Many analysts believe Mitzna's leadership will be a sort of stop-gap while the real centres of power within the Labor Party are being engaged in a process of reconfiguration to eventually produce the desire leader.
As the likely loser in the general election as polls are suggesting, Mitzna will face another challenge for the party's leadership by next summer, when it is believed that either the former Histadrut leader Haim Ramon, or the former minister Yossi Beilin, might become the new Labor's leader. To them, according to the Israeli analyst of Ha'aretz, Yossi Verter, "Mitzna was nothing more than an effective broom (to get rid of the former leader and former defence minister, Benjamin Ben-Eliezer) and there is always another broom around some corner."
"Until he decided to run," Verter says, "Mitzna had never attended meetings of the party's Central Committee, its bureau or its convention."
But in the meantime, the advent of Mitzna under the gloomy political climate in Israel and the brutal Likud's led occupation of the Palestinian territories, is for many "a bit of fresh air," according to European government sources.
"Mitzna's ideas," the sources told Gulf News, "are probably the closest to ours when it comes to the peace process, the question of settlements and negotiation with Arabs in order to put an end to the conflict in the Middle East and withdrawal from occupied territories." Mitzna's views and political programme may provide "the alternative" to the current government of Ariel Sharon, or indeed to a government led by Sharon's rival Benjamin Netanyahu, "but unfortunately his party is unable to provide the necessary majority to implement them."

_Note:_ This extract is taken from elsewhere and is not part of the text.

Calculated properties

At the one-shot HSE06 on r2SCAN+rVV10 orbitals and geometries level, the 6-cation-layer rutile (P42/mnm) TiO2(101) slab in vacuum (2×1 cell, with 3 H2O taken up on each face per 50 Å² cell) (remark: not checked against measurements; these methods wrongly put other TiO2 phases below rutile) shows an energy relative to bulk rutile (P42/mnm) and isolated H2O at 0 K of 2.5 meV per cation.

The director of the Council for the Advancement of Arab-British Understanding, Chris Doyle, agrees. He tells Gulf News: "Opinion polls show that Israeli voters would like to see Mitzna's agenda work but are not prepared to give up the safety net of the tough security approach of Sharon or Netanyahu."
Doyle points also to an external factor which will not come in Mitzna's favour. "He also has the headache of knowing that strangely the U.S. administration has a more hawkish position than his, which means that the Likud is not under pressure externally."
But yet, given the state of the Labor Party, "a success for Mitzna in these elections may be just to ensure Labor remains the largest party in Israeli politics whilst running the Likud candidate reasonably close," he adds. "The Labor Party is at the stage of fighting for its own historic existence, it has lost its premier status in Israeli politics and is fast losing its natural constituency," Doyle says. "Israelis vote along either ethnic or religious lines, hence Labor and Likud have seen their Knesset representation slip."